Even horror fans can get their fill in our beautiful, stranger-than-fiction city. Should there be a Hostel 4 -- and at this point, why not? -- the Magic City would serve as a perfect backdrop. Have you ever walked past the dumpy hostel on South Beach? I shudder to think what kind of stuff happens in the bowels of those places. Let's just say, for all the people you see checking in, so very few seem to check out. Hell, with a setting like ours, maybe Eli Roth can be persuaded back into the director's chair.

Of course, a big part of the Vegas angle in films are the casinos, and while we are gambling free (unless Genting gets its way -- and pray it isn't so), plenty of backroom betting takes place here.
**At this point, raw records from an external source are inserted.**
A fitted model's guesses for possibly hypothetical materials (not calculations)

crystal  space group  method  effective hole mass [m_0]
Ca8Y4Pa3CoO24  Cc  ML-r²SCAN  9.2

Approximate values from a learned model for known or invented materials:

a-PbO–Sc$_2$O$_3$ (94.7 mol% PbO, 5.3 mol% Sc$_2$O$_3$); ML-r2SCAN with HSE06's shift (remark: a learned potential made the glass; this method failed a lab check); estimated optical band gap (Tauc): 2.63 eV
a-Si$_{0.57}$Sr$_{0.31}$B$_{0.12}$O$_{1.29}$N$_{0.23}$; ML-r2SCAN+rVV10 (remark: a learned potential made the glass); tensile modulus: 67 GPa
NpCu4AgWAuO8 in C2/c, (10-1) surface; ML-r²SCAN; specific surface energy: 0.54 J/m^2
Al$_{11}$Li$_6$O$_{22}$Rb$_5$ in C2, monoclinic; ML-r²SCAN; electronic contribution to the dielectric constant: 2.61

Cs₂Tl₄Te₃Se₉ (C2/c, #15); ML-r2SCAN+rVV10; average sound velocity 1.41 km/s
K₆IrF₁₂ (R3̄, #148); ML-r2SCAN meta-GGA; average sound velocity 2.07 km/s
TiCoGa (I4mm, #107); ML-r2SCAN meta-GGA; average sound velocity 3.60 km/s
Ba₂La₃Ga₂ (C2/m, #12); ML-r2SCAN meta-GGA; average sound velocity 1.65 km/s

| Crystal | Space group | Case | Theory | Phonon thermal conductivity of the isotopically pure crystal [W m-1 K-1] |
|---|---|---|---|---|
| Na2AsTe3 | P21/c | at 300 K | ML-r²SCAN+rVV10 | 0.43 |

Estimates, from a fitted model

Table. ML-estimated elastic modulus [GPa].
Fe0.6Mo0.4 = 270
ordered Ta0.5Nb0.5AlS4 = 59
Ta3BeNb6VO26 = 160
ScGa3S6Te3 = 50
RbTe3H12N2 = 14
Ti0.11V0.89C = 460
Y6Se2O13 = 130
Bi0.55Sb1.45Te3 = 49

amorphous 69HfO2-17Ta2O5-14SiO2 (mol%) | ML-r2SCAN+rVV10 (remark: a learned potential made the glass) | Young's modulus: 118 GPa
CsKCeF6 in P-31c | ML-r²SCAN | hole mass: 24.5 m_e
orthorhombic GeS(100) on a tetragonal CuInS2(110) substrate | ML-r2SCAN+rVV10 (remark: this method failed a lab check) | work of separation: 0.40 J/m²
CaLaZnNbO6 in P1, #1, at 300 K | ML-r²SCAN | isotopically pure lattice thermal conductivity: 2.59 W/(m K)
Estimates, from a fitted model

compound | ML-estimated volume per atom [Å³]
Cu3Pt4Rh6SeS15 is 16.89
ZnZr₂AgF₁₁ is 14.46
K3ScCo2As4O15 is 14.60
Cs4Sn2Cu7 is 28.8
SrK₂O₂ is 19.94
CoMgAsO₄ is 11.81
Ca2YTaO6 is 13.06
Cu₃TeSe₆ is 22.3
Ba₃RuNb₄O₁₄F [P1̄, no. 2], (011) face, from the bulk band edges / ML-HSE / valence band maximum below the vacuum level: 5.59 eV
RaMnSbF [P4/nmm, no. 129], (100) face, from the bulk band edges / ML-r²SCAN+rVV10 / valence band maximum below the vacuum level: 3.43 eV
Sr3Cu2Cd2P4 [P-3m1], (10-10) surface, from the bulk band edges / ML-r²SCAN+rVV10 / valence band maximum below the vacuum level: 2.63 eV
CsSbF₆ [R3̄, no. 148], (011̄2) face, from the bulk band edges / ML-r²SCAN / valence band maximum below the vacuum level: 10.05 eV
SrNiP₂O₇ [P1̄, no. 2], (101) face, from the bulk band edges / ML-r²SCAN+U / valence band maximum below the vacuum level: 7.47 eV
Ag2GeTe3 [P21/c], (001) surface, from the bulk band edges / ML-HSE / valence band maximum below the vacuum level: 5.18 eV
Ba6Te5Se [C2/m], (10-1) surface, from the bulk band edges / ML-r²SCAN+rVV10 / valence band maximum below the vacuum level: 4.62 eV
InSb2Se4F [C2/m], (10-1) surface, from the bulk band edges / ML-HSE / valence band maximum below the vacuum level: 5.77 eV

ML estimates for possibly hypothetical materials

Calculations on the cadmium (0001)/K-ended potassium magnesium fluoride (001) interface with ML-r2SCAN+rVV10 with HSE06 band edges yield an n-type Schottky barrier height of 4.78 eV. Calculations on La on Ba's site in Ba3V2O8 in R-3m (in the growth that favours it most) with ML-r2SCAN with HSE06 band edges (remark: further charges may be stable) yield a midgap formation energy of -0.87 eV. Calculations on glassy Si$_{0.67}$Y$_{0.33}$O$_{1.2}$N$_{0.42}$ with an ML model of a learned potential yield a mass density (ρ) of 3.53 g cm⁻³. Calculations on HgGeN$_2$ in Pna2$_1$ with ML-HSE06 yield a formation energy per atom of 0.26 eV per atom. Calculations on Ta(110) on La-ended La2SiO5(010) (X1 oxyorthosilicate structure) with ML-r2SCAN+rVV10 with HSE06 band edges yield an n-type Schottky barrier height of 1.79 eV. Calculations on Y$_{15}$In$_3$Sn$_6$N$_{26}$ in R$\bar{3}$m with ML-r2SCAN+rVV10 yield an effective mass of a hole (m*$_h$) of 1.10 m0. Calculations on Sc$_5$SiTe$_4$ in I$\bar{4}$2m with ML-r2SCAN+rVV10 yield a modulus of rigidity (G) of 39.3 GPa. With ML-r²SCAN, we obtain for Y$_3$CuSi$_3$ in C2/m a bulk modulus B$_0$ of 95 GPa. Calculations on RhB3O6 in C2 (at 300 K) with ML-r²SCAN yield an isotopically pure lattice thermal conductivity of 15.3 W m⁻¹ K⁻¹. With ML-r²SCAN, we obtain for the (110) surface of HfSn2O6 in I4/mmm (from the bulk band edges) an ionization energy of 7.96 eV. Calculations on a vacancy on the Ag sublattice in La$_3$Tm$_{10}$Ag$_3$Se$_6$S$_{19}$ in P2$_1$2$_1$2$_1$ with ML-HSE06 (remark: further charges may be stable; 4f levels left out) yield a charge-state transition level (0/1-) referenced to the VBM of 0.12 eV. Calculations on AcMgH$_5$ in Cmcm with ML-r²SCAN yield an estimated bandgap energy of 2.37 eV. Calculations on CaLa$_2$Sn$_9$ in Immm with ML-r²SCAN yield a formation energy per atom of -0.46 eV per atom. Calculations on Al$_5$TlBi$_2$O$_{12}$ in Ia$\bar{3}$d with ML-r²SCAN yield an optical permittivity ε$_{opt}$ of 4.50. Calculations on the (101) surface of BiZr2O2 in I4/mmm with ML-r²SCAN yield an electron work function of 3.78 eV. With ML-HSE06, we obtain for KBaAlP2 in C2/m an estimated bandgap energy of 1.59 eV. Calculations on amorphous Sn0.7Ta0.3O2.15 on InP with ML-r2SCAN with hybrid band edges (remark: a learned potential made the glass; this method failed a lab check) yield a conduction-edge offset (Sn$_{0.7}$Ta$_{0.3}$O$_{2.15}$ minus InP) of 0.37 eV. With ML-r2SCAN+rVV10 with HSE06 band edges, we obtain for Mo-site Tm in molybdenum sulfoselenide (MoSeS) in P$\bar{3}$m1 (remark: further charges may be stable; 4f levels left out) a charge-state transition level (0/1-) referenced to the VBM of 0.17 eV. Calculations on Nd$_3$NbO$_7$ in Cm with ML-r²SCAN yield an effective mass of a hole (m*$_h$) of 2.90 m0. Calculations on sodium hexafluorostannate(IV) (Na$_2$SnF$_6$) in P4$_2$/mnm (at a temperature of 300 K) with ML-r²SCAN yield an isotopically pure lattice thermal conductivity of 2.07 W m⁻¹ K⁻¹. With ML-r2SCAN with HSE06's shift, we obtain for glassy PbO-HfO$_2$ (molar ratio 56:44) (remark: a learned potential made the glass; this method failed a lab check) an estimated Tauc gap energy E$_T$ of 3.05 eV. Calculations on the (10-13) surface of CaPt3Ga2 in P63/mmc with ML-r²SCAN yield an electron work function of 3.98 eV. With ML-r2SCAN with HSE06 band edges, we obtain for Ta on Ge's site in GeO2 in P42/mnm (remark: further charges may be stable) a charge-state transition level (1+/0) referenced to the VBM of 3.63 eV. Calculations on the tantalum (110)/corundum-structured indium oxide (01$\bar{1}$2) interface with ML-r2SCAN+rVV10 with HSE06 band edges yield an n-type Schottky barrier height of -0.66 eV.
Al2 Zn3 Zr1(10-14) (space group No. 194) by ML-r²SCAN => WF 4.23 eV
LaGaO$_{3}$ (120) (orthorhombic perovskite structure) with a W (110) overlayer by ML-r2SCAN+rVV10 (remark: this method failed a lab check) => ideal work of separation (W$_{sep}$) 2.12 J/m2
Se2 W1 (space group No. 160), W–Se antisite pair, charge: 0 by ML-r2SCAN+rVV10 => antisite pair formation energy (nearby sites) 9.60 eV
Si0.59375Ge0.28125Sn0.125/Si0.15625Ge0.84375 on Ge(001) by ML-HSE06 + SOC (remark: this method failed a lab check) => ΔE$_{c}$ (Si$_{0.15625}$Ge$_{0.84375}$ relative to Si$_{0.59375}$Ge$_{0.28125}$Sn$_{0.125}$) 0.27 eV
Ag3 Ta1 (space group No. 2) by ML-r²SCAN => electrical resistivity at 300 K 14.0 μΩ cm
Ba2 Ir1 Si1 (space group No. 146) by ML-r²SCAN => predicted energy gap 0.00 eV
NaNbO$_{3}$/LaScO$_{3}$ heterojunction, (001) orientation, at the in-plane lattice constant of KTaO$_{3}$ by an ML model of a dielectric-dependent hybrid + SOC (remark: this method failed a lab check) => ΔE$_{v}$ (NaNbO$_{3}$ relative to LaScO$_{3}$) 0.08 eV
cubic ZnS (110) grown on cubic Ge (110) by ML-r2SCAN+rVV10 (remark: this method failed a lab check) => separation work 1.41 J/m2
In6 K1 Se12 Tl5 (space group No. 125) by ML-r2SCAN+rVV10 => predicted energy gap 1.19 eV
Ag3 Sb7 Sr3 (space group No. 229) by ML-r2SCAN+rVV10 => G-modulus 18.0 GPa
Bi1 O4 Ta1(011) (space group No. 13), from the bulk band edges by ML-r²SCAN => ionization energy 5.56 eV
Co2 Gd3 Pb3 (space group No. 63) by ML-r²SCAN => G-modulus 36.3 GPa
S2 Sc1 Tl1 (space group No. 166) by ML-HSE06+D3 => predicted energy gap 1.43 eV
sodalite-type Mg$_{4}$P$_{6}$N$_{12}$S, C on the N site, Δμ at the growth limit of lowest defect ΔH$_{f}$ by ML-r2SCAN with HSE06 band edges (remark: further charges may be stable) => E$_{form}$ (E$_{F}$ at midgap) 1.90 eV
amorphous Zr–As–S (84 at.% Zr, 6 at.% As and 10 at.% S) by ML-r2SCAN+rVV10 (remark: a learned potential made the glass) => per-atom formation energy -0.45 eV per atom
Ru in Rh at 650 K by ML-r²SCAN => free energy of grain boundary segregation -0.10 eV
Al1 P2 Pr1 S6 (space group No. 163) by ML-HSE06+D3 => formation energy per atom -0.97 eV per atom
Cr2 Cu3 Ga4 Sc2 Tc1 (space group No. 123) by ML-r²SCAN => bulk elastic modulus 116 GPa
Ge2SiSe3 (space group Cc), Si on Ge's site, in the growth that favours it most by ML-r2SCAN+rVV10 with HSE06 band edges (remark: further charges may be stable) => E$_{form}$ (E$_{F}$ at midgap) 1.14 eV
Ir3 Ni1 Zn3 (space group No. 189) by ML-r²SCAN => predicted energy gap 0.00 eV
NbPt$_{2}$–β-Ga$_{2}$O$_{3}$ (-201) interface by ML-r2SCAN with HSE06 band edges (remark: this method failed a lab check) => Φ$_{Bn}$ 0.21 eV
HgCu3O4 (space group Pmn21), Li on Hg's site by an ML model of the study of a defect (r2SCAN, against HSE06's band edges) (remark: further charges may be stable) => formation energy of the defect with the Fermi level at mid-gap, under growth conditions that favour it 0.63 eV
Ti$_{2}$N (111) (anti-rutile structure) with a RuAl (110) overlayer by ML-r2SCAN+rVV10 (remark: this method failed a lab check) => ideal work of separation (W$_{sep}$) 3.58 J/m2
Hg1 Mg4 Zr1(311) (space group No. 216) by ML-r²SCAN => γ$_{surf}$ 0.98 J/m2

# Predictions of a model fitted to DFT for materials that may not exist (not calculations)

1. Zr4Sb2AsP [P-3m1], (0001) surface: ML-RPBE RPBE-calculated chlorine adsorption energy ΔE_Cl* -2.34 eV
2. Hf2Ga3Re3Ir6Pd4 [P4mm], (110) surface: ML-RPBE RPBE-calculated carbon adsorption energy ΔE_C* 1.63 eV
3. orthorhombic Mn2ScCP(031) slab [Cmcm]: ML-r²SCAN DFT-r2SCAN adsorption energy of atomic hydrogen -0.81 eV
4. monoclinic V3AuO9(110) slab [C2/c]: ML-r²SCAN DFT-r2SCAN NH3 adsorption energy -1.46 eV
5. trigonal GeBi4S7(10-13) slab [P-3m1]: ML-r²SCAN DFT-r2SCAN NH3 adsorption energy -0.70 eV
6. monoclinic InPdMo4N2(11-2) slab [P2/m]: an ML model of the study of adsorption in HSE06 (starting from r2SCAN's structures) E_ads(H) from HSE06 -0.77 eV
7. tetragonal GaZnNi2(101) slab [P4/mmm]: ML-RPBE RPBE-calculated hydrogen adsorption energy ΔE_H* -0.37 eV
8. NdPdGa [Pnma], (001) surface: ML-RPBE RPBE-calculated nitrogen adsorption energy ΔE_N* -0.81 eV
9. ZrTe4 [I41/amd], (103) surface: an ML model of the study of adsorption in HSE06 (starting from r2SCAN's structures) E_ads(H) from HSE06 0.38 eV
10. orthorhombic RuMn3Ta4(001) slab [Pmmm]: ML-RPBE RPBE-calculated hydrogen adsorption energy ΔE_H* -0.79 eV
11. orthorhombic RuMgB(410) slab [Pnma]: ML-RPBE ΔE_CH3* (RPBE) 0.40 eV
12. Er2Co9Sb3 [C2/c], (001) surface: ML-RPBE ΔE_OH* (RPBE) -1.07 eV
13. trigonal Cu3Pr4Sb8(10-10) slab [P-3]: an ML model of the study of adsorption in HSE06+D4 (starting from r2SCAN's structures) energy of adsorption of nitrogen from D4-corrected HSE06 0.54 eV
14. Ca2Co2Ni15 [R-3m], (10-14) surface: an ML model of the study of adsorption in HSE06 (starting from r2SCAN's structures) E_ads(H) from HSE06 -0.81 eV
15. CaPtSb [P-6m2], (10-11) surface: ML-RPBE RPBE-calculated sulfur adsorption energy ΔE_S* -1.24 eV
16. monoclinic In31CuP31At(101) slab [Cm]: an ML model of the study of adsorption in HSE06 (starting from r2SCAN's structures) E_ads(O) from HSE06 0.63 eV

Neural-network predictions for materials that may not exist (not first-principles results).

With ML-DFT (r2SCAN), we obtain for an IrSn contact on ZnS (110) an interface energy of 1.09 J/m².

With ML-DFT (r2SCAN), we obtain for an InP3 contact on 4H-SiC (0001) an interface energy of 1.66 J/m².

With ML-DFT (r2SCAN), we obtain for Au2Pb on BP(110) an interface energy of 1.51 J/m².

With ML-DFT (r2SCAN), we obtain for a Gd3Si5 contact on AlP (001) an interface energy of 0.27 J/m².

Surrogate-model predictions for possibly hypothetical materials (not calculations).

Sn₂₇Sb₄₆Se₂₇ glass | ML-r²SCAN (remark: a learned potential made the glass) | static dielectric constant: 41.8
24.8Y₂O₃·31.7SiO₂·30.3GeO₂·13.1B₂O₃ glass | ML-r²SCAN (remark: a learned potential made the glass) | static dielectric constant: 9.7
Si₀.₆₃Mg₀.₃₇O₀.₆₈₄N₀.₆₃₁ glass | ML-r²SCAN (remark: a learned potential made the glass) | static dielectric constant: 8.6
amorphous Si73Ca27 oxynitride with 27% N | ML-r²SCAN (remark: a learned potential made the glass) | static dielectric constant: 7.9
amorphous Sn67W22Zn11 oxide | ML-r²SCAN (remark: a learned potential made the glass) | static dielectric constant: 14.4
Sb₂₃Te₄Se₄₆S₂₇ glass | ML-r²SCAN (remark: a learned potential made the glass) | static dielectric constant: 17.7
25.5Ta₂O₅·37.6TiO₂·28.2ZrO₂·8.7Y₂O₃ glass | ML-r²SCAN (remark: a learned potential made the glass) | static dielectric constant: 22.4
Si₀.₄₉Zr₀.₂Al₀.₁₉Hf₀.₁₂O₀.₈₃₆N₀.₇₁₂ glass | ML-r²SCAN (remark: a learned potential made the glass) | static dielectric constant: 12.4
Si₀.₅₄Zr₀.₄₆O₁.₁₅N₀.₅₆₇ glass | ML-r²SCAN (remark: a learned potential made the glass) | static dielectric constant: 13.6
81.7SiO₂·18.3Na₂O glass | ML-r²SCAN (remark: a learned potential made the glass) | static dielectric constant: 5.26
60SiO₂·25Sc₂O₃·15CaO glass | ML-r²SCAN (remark: a learned potential made the glass) | static dielectric constant: 9.8
49.6SiO₂·19.5Nb₂O₅·19.5B₂O₃·11.3Al₂O₃ glass | ML-r²SCAN (remark: a learned potential made the glass) | static dielectric constant: 6.67
48.6GeO₂·43.2SnO₂·8.1La₂O₃ glass | ML-r²SCAN (remark: a learned potential made the glass) | static dielectric constant: 12.8
amorphous Sb52S28Si20 | ML-r²SCAN (remark: a learned potential made the glass) | static dielectric constant: 20.9
amorphous Mg13Se55Ti32 | ML-r²SCAN (remark: a learned potential made the glass) | static dielectric constant: 19.8
53.9SiO₂·12.4B₂O₃·21.3SrO·12.4TiO₂ glass | ML-r²SCAN (remark: a learned potential made the glass) | static dielectric constant: 6.89
Si₀.₇₅Zr₀.₁₉Ba₀.₀₆O₀.₈₃₃N₀.₇₃₈ glass | ML-r²SCAN (remark: a learned potential made the glass) | static dielectric constant: 9.8
88.7Al₂O₃·11.3MgO glass | ML-r²SCAN (remark: a learned potential made the glass) | static dielectric constant: 8.6
Hf₀.₅Al₀.₅O₁.₀₆₅N₀.₄₅₇ glass | ML-r²SCAN (remark: a learned potential made the glass) | static dielectric constant: 16.0
Ge₃₁As₃₇Se₃₂ glass | ML-r²SCAN (remark: a learned potential made the glass) | static dielectric constant: 15.6
(Ga₂O₃)₀.₅₇₁(ZnO)₀.₃₁₉(In₂O₃)₀.₁₀₉ glass | ML-r²SCAN (remark: a learned potential made the glass) | static dielectric constant: 12.2
81ZnO·11.9Ga₂O₃·7.1Ta₂O₅ glass | ML-r²SCAN (remark: a learned potential made the glass) | static dielectric constant: 14.1
Ge₃₀As₃₂Se₃₈ glass | ML-r²SCAN (remark: a learned potential made the glass) | static dielectric constant: 14.0
amorphous Hf51Zr35Sc9Ti5 oxide | ML-r²SCAN (remark: a learned potential made the glass) | static dielectric constant: 21.3
59GeO₂·15.6In₂O₃·25.4ZnO glass | ML-r²SCAN (remark: a learned potential made the glass) | static dielectric constant: 11.2
Si₉As₉Se₈₂ glass | ML-r²SCAN (remark: a learned potential made the glass) | static dielectric constant: 7.9
79.8SiO₂·9.3Al₂O₃·10.9HfO₂ glass | ML-r²SCAN (remark: a learned potential made the glass) | static dielectric constant: 5.04
amorphous Mg59Nb41 oxide | ML-r²SCAN (remark: a learned potential made the glass) | static dielectric constant: 16.7
88.9HfO₂·8.3Ta₂O₅·2.8Al₂O₃ glass | ML-r²SCAN (remark: a learned potential made the glass) | static dielectric constant: 18.8
Li₄₂Se₅₈ glass | ML-r²SCAN (remark: a learned potential made the glass) | static dielectric constant: 12.0
Ge₁₉Sb₂₃Se₅₈ glass | ML-r²SCAN (remark: a learned potential made the glass) | static dielectric constant: 18.7
81.7ZnO·18.3Al₂O₃ glass | ML-r²SCAN (remark: a learned potential made the glass) | static dielectric constant: 10.7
Approximate values from a learned model for materials that may not exist.

Within ML-r2SCAN shifted to the HSE06 gap, LaO₄V [Pmmn, orthorhombic] is found to have a lowest photon energy with direct absorption coefficient α_dir ≥ 1 μm⁻¹ of 4.70 eV.

Within ML-r2SCAN shifted to the HSE06 gap, LiSeO₂ [P2/c, monoclinic] is found to have a lowest photon energy with direct absorption coefficient α_dir ≥ 1 μm⁻¹ of 2.35 eV.

Within ML-r2SCAN shifted to the HSE06 gap, MgSm₂S₄ (magnesium samarium sulfide) [P2/m, monoclinic] is found to have a lowest photon energy with direct absorption coefficient α_dir ≥ 1 μm⁻¹ of 3.08 eV.

Within ML-r2SCAN shifted to the HSE06 gap, Cs₃Sr₂US₆ (cesium strontium uranium sulfide) [C2/m, monoclinic] is found to have a lowest photon energy with direct absorption coefficient α_dir ≥ 1 μm⁻¹ of 3.47 eV.

Within ML-r2SCAN+rVV10 shifted to the HSE06 gap, Cs3RbNa2As2 [P3m1] is found to have a lowest photon energy with direct absorption coefficient α_dir ≥ 1 μm⁻¹ of 1.05 eV.

Within ML-r2SCAN shifted to the HSE06 gap, neodymium oxytelluride [P6₃/mmc, hexagonal] is found to have a lowest photon energy with direct absorption coefficient α_dir ≥ 1 μm⁻¹ of 2.72 eV.

CuAu2O4 [I41/a] was studied in ML-r2SCAN+U shifted to the HSE06 gap, where its lowest photon energy with direct absorption coefficient α_dir ≥ 1 μm⁻¹ equals 2.64 eV.

RhAgP₂Se₆ [C2, monoclinic] was studied in ML-r2SCAN+rVV10 shifted to the HSE06 gap, where its lowest photon energy with direct absorption coefficient α_dir ≥ 1 μm⁻¹ equals 1.61 eV.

Estimates, from a fitted model

# ML-estimated bulk modulus [GPa]; ML-estimated formation enthalpy [eV atom⁻¹]
Nb0.59Ta0.41 is 180 -0.05
Sn(Mo3Se4)2 is 59 -0.55
La0.3Ce0.7Se (Fm-3m, No. 225) is 70 -2.13
CeRh0.05Pt2.95B is 160 -0.89
Os0.93Rh0.07 is 390 -0.02
Hg1 In2 O4 is 150 -1.51
NaV(TiO3)2 is 140 -2.98
Sb3TeI (R3m) is 29 -0.14
Ta0.97Nb0.03N is 340 -1.21
B2 Fe3 Ga1 Ge1 W5 is 280 -0.21
Co1 Ge3 Li2 O8 is 120 -1.99
YbI2 (ytterbium diiodide) is 17 -1.75
Na0.71Ca0.29Mg0.46Ti0.54Ge2O6 is 100 -2.39
ScAu4 is 140 -0.53
Ga1.8Si0.2S3 is 48 -0.98
Bi1 S1 Sb1 Se2 is 40 -0.29
As4 H4 I1 O6 P1 (P6/mmm, No. 191) is 20 -0.97
BiCl3O9 is 25 -0.25
Br2 F10 Hf1 is 16 -2.03
La2 O6 Rb3 Y1 is 74 -2.93
As1 Sr1 is 46 -1.20
Mn2N is 140 -0.38
Hf0.874V0.046Se is 110 -1.31
Ba2CoBO5 is 80 -2.58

Ca2NiIrO6 in P21/c, (011) surface | ML-r2SCAN+U | E_surf 1.3 J m⁻²
Na3Y2TiO6 in #12 | ML-r2SCAN+rVV10 | hole effective mass 28 m_0
a-Sc2O3-HfO2-Ta2O5 (molar ratio 35.6:51.9:12.6) | ML-r2SCAN+rVV10 (remark: a learned potential made the glass) | Young's modulus E 135 GPa
HfO2/monolayer WSe2 gate stack | ML-r2SCAN with hybrid band edges (remark: a learned potential made the glass; this method failed a lab check) | conduction band discontinuity ΔE_c (positive if higher in the insulator) 1.5 eV
GeO2 in #152, substitutional Dy on the Ge site | ML-PBE0 (remark: further charges may be stable; 4f levels left out) | (1+/0) CTL above the VBM 1.4 eV
Mn(HSeO3)2 in #14 | ML-r2SCAN (remark: without LO-TO splitting) | highest Γ-point phonon frequency 2936 cm⁻¹
Os(0001) on a Li2SiO3(100) substrate | ML-r2SCAN+rVV10 (remark: this method failed a lab check) | interface separation energy 0.6 J m⁻²
La3AcBeS7 in #173 | ML-r2SCAN | bulk modulus B_0 59 GPa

So maybe it isn't George Clooney at the blackjack table a la Ocean's Eleven, but I think Matt Damon, a part-time Miamian himself, as an undercover USDA agent infiltrating the warehouse cockfighting rings in east Hialeah, would make for a fun premise. Can't you just imagine the ringleader (played by Edward James Olmos) turn to someone and say "Get the Gringo"? Imagine Damon, lost amidst "la ciudad que progresa" trying to sort out Hialeah's street equivalency in the rest of Miami: "If East Eighth Avenue is Le Jeune ... then the airport is south!" he'd shout as he hopped onto a conchita bus towards safety. Personally, I'd find that far more entertaining than a gang of never-get-dirty pretty boys trying to break into a high-tech casino vault.

Of course, in Resident Evil: Extinction a group of survivors from the zombie apocalypse heads into the Vegas strip from their safety zone in the Mojave to gather surprise. That's all fine and cute, but how much more kick-ass would it be if it were set in the Magic City? The uninfected would seek refuge amidst the swamps and gators in the Everglades, or the glitzy neon of South Beach overrun by the living dead. Swamps are much scarier than deserts, and I'm not even going to go into the obvious ties to the Miami Zombie.